The three options are:

  1. Handle looping by separating each ConversationHandler state into two stages, one of which loops and waits for voicenotes and the second which preps the next state.
  2. Handle looping by creating a new ConversationHandler state which only handles voicenotes, then enter that state and have it loop but exit into the correct "next" state.
  3. Handle looping by letting each state decide when it is done, by the user manually running a "/done" command which is handled within each state.

Option 1 is the most "explicit" but very "verbose." It will make the code much longer but could be worth it just to be super clear about where each thing is happening.

Option 2 is probably the most "concise" but also quite "abstract." It would require manual tracking of exactly where we are in the conversation.

Option 3 is a bit hacky but simple and probably the fastest to implement, but it requires rewriting every time we call get_voicenote (option 1 also requires this).

Gryphire commented 4 months ago

Hmm, okay. Which of the options do you think we should go with, given that we're trying to balance both stability and time?
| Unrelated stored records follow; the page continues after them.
First-principles data

Task: estimate the r2SCAN meta-GGA result for AgInGa4S4Se4 (space group P-42m, #111).
Answer: V/N 24.2 Å³ per atom

Task: estimate the DFT-LDA result for Cs5H3F2 (space group C2/m) (-1.2% biaxial strain in the (001) plane).
Answer: V/N 25.7 Å³ per atom

Task: estimate the r2SCAN meta-GGA result for TiWV2Ge2 (space group P4mm).
Answer: V/N 14.6 Å³ per atom

Q: What does PBEsol+D3(BJ) give for InAlO3 (space group R3m)?
A: The V/N is 10.9 Å³ per atom.

Task: estimate the HISS result for AgIn2SnBi (space group P3m1, #156).
Answer: V/N 27.4 Å³ per atom

Q: What does revM06 give for YRhH6 (space group R-3m, #166)?
A: The V/N is 8.3 Å³ per atom.

Q: What does r2SCAN meta-GGA give for Hg3ZnSTe3 (space group R3m, #160) ((11-20) plane strained biaxially by -1.2%)?
A: The V/N is 30.7 Å³ per atom.

Q: What does PET-OMat-S (machine-learned potential) give for NbCo2B4 (space group Immm)?
A: The V/N is 8.6 Å³ per atom.

Task: estimate the r²SCAN+D3(BJ)-ATM+SOC result for YVS4 (space group P-1, #2).
Answer: V/N 24.6 Å³ per atom

Q: What does SevenNet-l3i5 (machine-learned potential) give for VCrO2 (space group R-3m, #166) (remark: not the ground state; doubtful: it relaxed to a cell whose proportions differ from the given one's by over 8%)?
A: The V/N is 11.8 Å³ per atom.

Q: What does r²SCAN+rVV10 give for W2IrNi (space group Pmmm)?
A: The V/N is 14.0 Å³ per atom.

Task: estimate the DFT-LDA result for germanium carbide (space group P-6m2, #187) ((0001) plane strained biaxially by -3%).
Answer: V/N 11.3 Å³ per atom

Task: estimate the MACE-MPA-0+D3(BJ) (machine-learned potential) result for BaSr2Hf3O9 (space group P4/mmm, #123).
Answer: V/N 14.2 Å³ per atom

Task: estimate the r²SCAN+rVV10 result for WSTe (space group R3m, #160) (external pressure of 2 GPa).
Answer: V/N 20.8 Å³ per atom

Q: What does r2SCAN meta-GGA give for KCdBiCl6 (space group P312, #149)?
A: The V/N is 31.5 Å³ per atom.

Task: estimate the optB88-vdW result for ZnInAsSe (space group R3m, #160).
Answer: V/N 26.7 Å³ per atom

Task: estimate the r²SCAN+rVV10 result for WTiSe3Te (space group P3m1).
Answer: V/N 22.5 Å³ per atom

Q: What does HSE06 hybrid DFT give for Zn4Cd2Te5Se (space group Cm, #8)?
A: The V/N is 30.0 Å³ per atom.

Q: What does r2SCAN meta-GGA give for Cd2Sn2S3Se (space group R3m, #160)?
A: The V/N is 23.0 Å³ per atom.

Q: What does r2SCAN meta-GGA give for InGaS2 (space group Pmn21, #31) (under uniaxial strain of -1.6% in the [010] direction)?
A: The V/N is 23.1 Å³ per atom.

Task: estimate the EAM (force field) result for WAl (space group I41/amd, #141) (remark: doubtful).
Answer: V/N 17.3 Å³ per atom

Task: estimate the PET-OMat-S (machine-learned potential) result for spinel CdIn2O4 (space group Fd-3m) (+0.5% uniaxial strain along [001]).
Answer: V/N 14.5 Å³ per atom
In experiments on unstrained CdIn2O4 (Fd-3m), the volume is 13.75 Å³/atom (diffraction).

Task: estimate the optPBE-vdW result for PdGeS4 (space group P2/m, #10) (external pressure of 8 GPa).
Answer: V/N 17.5 Å³ per atom

Q: What does r2SCAN meta-GGA give for GaInF4 (space group C2/c, #15)?
A: The V/N is 14.2 Å³ per atom.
Computed values

[HSE06+D3] SbC2N2F5 in Cmcm: calculated bandgap energy = 6.55 eV
[HSE] weberite-type Cd2Sb2O7: calculated bandgap energy = 2.50 eV
[HSE] α-MgH2 in P4_2/mnm: calculated bandgap energy = 4.85 eV
[r²SCAN] V3Pd5Cu in Imm2: calculated bandgap energy = 0.00 eV
[r²SCAN+rVV10] Na2HgSn in Cmcm: calculated bandgap energy = 0.00 eV
[r²SCAN] TiTa3N6 in R3: calculated bandgap energy = 0.00 eV
[r²SCAN] Au3AlO4 in Cccm: calculated bandgap energy = 0.00 eV
[r²SCAN] MgMn3Al2Ge2 in P-4m2: calculated bandgap energy = 0.00 eV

If you want to call about this, let me know.

As an aside; the multiple voice notes would not necessarily need to be concatenated into one as far as I'm concerned; it's fine if people just receive two separate voice notes.

lydgate commented 4 months ago

Test version pushed to this branch, which goes with option /3 as it was the simplest.

It took some time as well to refactor the code to send multiple voicenotes. This is working for the intros, but the same code doesn't seem to work for the later stages, so the refactor continues.

lydgate commented 4 months ago

Believe this should work now for the later steps as well; test version in branch.

lydgate commented 4 months ago

Now only allows users to send 1 or max 2 voicenotes; if they send 2, it proceeds automatically without them having to run /done.